The compounding of colonialist sentiment and practice against the indigenous population has spurred resentment and division for thousands of years, and understandably so. As colonialist endeavour pioneered the fossil fuel economy, the dispossession of indigenous land became increasingly common in the search for energy sources. Colonial legacies of eradication, dispossession, assimilation and racism continue to impact the lived realities of Aboriginal peoples. Various links to human rights abuses from the fossil fuel industry have done little to quell the continued accusations of colonialist-like practice.
It is no secret that there is big business in non-renewable energy resources. Australia happens to be one of the most invested countries in the fossil fuel trade, deriving the bulk of its energy from burning coal – a fuel that last year was its largest export earner. Australia accounts for 1.3 per cent of global greenhouse gas emissions and is the fourth-largest coal producer, behind China, India, and the United States. In essence, Australia continues to profit from using energy sources that contribute heavily to Global Carbon Emissions at the expense of others.
This has been brought into painful perspective, as even though Australia has been ravaged by bushfires linked to climate change, it is the poorest countries in the world which contribute the least to global heating that feel the effects foremost. Small countries such as the Bahamas – responsible for just 0.02 per cent of global emissions – has repeatedly fallen victim to extreme weather, and faces slower-moving threats such as sea-level rises. Others include the Maldives, Vanuatu, and Tuvalu (both East of Australia). Tellingly, an Oxfam report found that the average Brit will emit more carbon in the first two weeks of 2020 than the citizens of seven African nations emit in an entire year.

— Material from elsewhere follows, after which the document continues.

Computed values

1. free-standing Hf0.5Zr0.5O2 slab (parent phase: monoclinic P21/c, orientation: (110), cation layers: 8), 5 H2O adsorbed on each side of the slab per 38 Å² cell, alternating Hf and Zr cation planes: r²SCAN+rVV10 (remark: this method missed its lab check) E_surf (mean of both faces, relative to the crystal and free H2O at 0 K) -0.91 J/m2, integral adsorption energy per H2O, starting from the uncovered film (negative for exothermic uptake) -1.293 eV
2. T-phase (P42/nmc) ZrO2 (001) film with 5 layers of metal ions and vacuum on both sides, Miller indices referred to a 3.6 × 3.6 × 5.2 Å cell, clean surface: HSE06 on r²SCAN+rVV10 geometries (remark: not checked against measurements) E_surf (mean of both faces) 1.27 J/m2, ΔE vs. bulk monoclinic (P21/c) 504.2 meV per cation, polymorph energy of the bulk from which the slab was cut, measured from the monoclinic (P21/c) bulk 95.3 meV per cation, vacuum-level difference ΔE_vac between the two sides (absolute value) 0.01 eV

Yet, despite Australia’s substantial contributions to the global climate crisis, its government continues to exemplify the contrast in how first-world countries and developing nations around the world respond to the concurrent refugee crisis – one that is inevitably exacerbated by climate change. Australia has acted most egregiously via the use of offshore internment camps on the islands of Manus and Republic of Nauru for holding refugees. This has cost several lives, the mental and physical health of thousands of refugees and billions of dollars, as well as numerous cases of inhumane treatment and abuses. Evidently, it is the countries which contribute the most towards carbon emissions and climate change, that refuse to support and protect those as a result of their actions.
Thankfully, there are examples of other countries who are willing to deal with the crisis at hand, rather than ignoring the suffering of thousands. This includes the efforts of far lower-income countries such as Uganda, Ethiopia and Columbia, all of whom have stepped up to welcoming and allowing refugees to work and move freely within their countries. Those that continue to evade responsibility include the likes of the US, with a zero-tolerance policy at its Southern border, as well as the European Union’s indecision which has left 40,000 refugees stranded on various Greek Islands.

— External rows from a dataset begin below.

According to r²SCAN+rVV10, the cobalt palladium telluride Co₃PdTe₈ (C2/m) (remark: with most of the surface rearranged) has an elongation of the equilibrium shape of 1.26, a flatness of the equilibrium shape of 1.84, a share of the equilibrium shape on its main form of face of 39 %, a mean surface energy of the equilibrium shape of 0.51 J/m², a formation energy of a 5 nm particle of -0.108 eV per atom and a sphericity of the equilibrium shape of 0.82.
According to r²SCAN+D4, the terbium bromide TbBr (R3̄m) has a density of 6.43 g/cm³ and an energy above competing phases of 12 meV/atom.
At the r2SCAN level, a (112̄0)-oriented surface of Nb-Rh compound Nb₇Rh (R3̄m) (remark: on the Nb3Rh side of (11−20), with the saddle 2.33 eV below the gas) shows a barrier to splitting gaseous N2 in r2SCAN of 0.00 eV.
At the HSE06 level, ordered Hg₀.₂₅Zn₀.₇₅O (Pmn2₁) shows a calculated least direct gap of 1.27 eV, a calculated band gap with spin-orbit coupling of 1.25 eV, a density of 7.27 g/cm³ and an energy above competing phases of 55 meV/atom.
According to r²SCAN+rVV10, a (100)-oriented surface of barium titanium oxide Ba₄Ti₃O₁₀ (Cmce) has a surface energy of 1.08 J/m².
According to r2SCAN, Cd(C₅H₃O₂N₂)(N₃) (P2₁/c) has a bulk modulus of 12 GPa.
At the r2SCAN level, the Mn-Al compound Mn₂Al (I4/mmm) shows a largest atomic moment of 3.12 μB, a magnetisation of 0.00 T, a size of the spin polarisation at Fermi level of 0.00 % and a lead of parallel spins over the best other order of -41 meV per magnetic atom.
At the r2SCAN level, neutral Vac_O in vanadium oxide V₁₂O₂₉ (C2/m) (oxygen chemical potential at its upper limit) shows a formation energy of 1.76 eV.
According to r²SCAN+rVV10, Tl₂SiS₃ (P1̄) has a volume of 25.8 Å³ per atom.
At the r2SCAN level, a (110)-oriented surface of V-Ir-Ga compound V₆IrGa (Pm3̄) shows a surface energy of 3.09 J/m².
At the r²SCAN+rVV10 level, Hg8Cd15PtSe16S8 (P1) shows a formation energy of -0.50 eV per atom.
At the r2SCAN level, a (001)-oriented surface of barium palladium silicide BaPd₅Si₂ (Immm) shows a surface energy of 0.98 J/m².
According to r2SCAN, a (103)-oriented surface of Ir-Pt compound Ir₅Pt (P4/mmm) has a surface energy of 2.35 J/m².
At the r²SCAN+rVV10 level, the bismuth platinum selenide BiPtSe (P2₁3) shows a volume of 22.6 Å³ per atom.
According to the study of a defect (r²SCAN+rVV10, against HSE06's band edges), Si_As in luzonite-type In₀.₇₅Ga₀.₂₅As (P4̄3m) has a defect's formation energy in mid-gap, under the growth that favours it of 0.92 eV.
According to HSE06+D3, Sb₃AsSe₆ (P2₁/m) has a formation energy of -0.19 eV per atom.
According to r2SCAN, the Ir-Zn-In compound IrZnIn (Pmmm) has a bulk modulus of 134 GPa.
At the RPBE level, the (120) surface of Pd7Au4Hg (P-1) shows a surface energy of 0.86 J/m².
According to r2SCAN, chalcopyrite GaSb₀.₅As₀.₅ has a volume of 25.6 Å³ per atom.
At the r2SCAN level, double perovskite Sr₂CoNbO₆(311) (Fm3̄m) (spin polarisation off) (remark: may be polar) shows a surface energy of 2.03 J/m².
According to r2SCAN, the (113) surface of La2Pt3GaSi4 (P-4m2) has a surface energy of 1.37 J/m².
At the r2SCAN level, the strontium lead hafnium oxide Sr₂₃PbHf₄O₃₂ (Cmmm) shows a volume of 17.4 Å³ per atom.
According to HSE06 with spin-orbit coupling where it matters, over all directions, β-NaFeO2-type MgSnN₂ has an electron effective mass of 0.21 electron masses.
At the r2SCAN level, Ba8IrO2 (C2/m) shows a density of 4.00 g/cm³, an energy above competing phases of 30 meV/atom, a cohesive energy of 3.73 eV/atom and a states at Fermi level of 0.53 per eV per atom.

It is easy to become defeatist in the face of Western indifference, irresponsibility and often cruelty whilst at the whim of governments that continuously exploit the planet in the pursuit of profit. Yet, on the contrary, government policy can dramatically pave the way towards a low-carbon future. This means businesses must support progressive climate policies and must get behind those who work tirelessly to promote their implementation. It is possible to spark real change by backing those who promise a radical shift in policy, prioritise a green revolution, and who wish to tackle global inequality.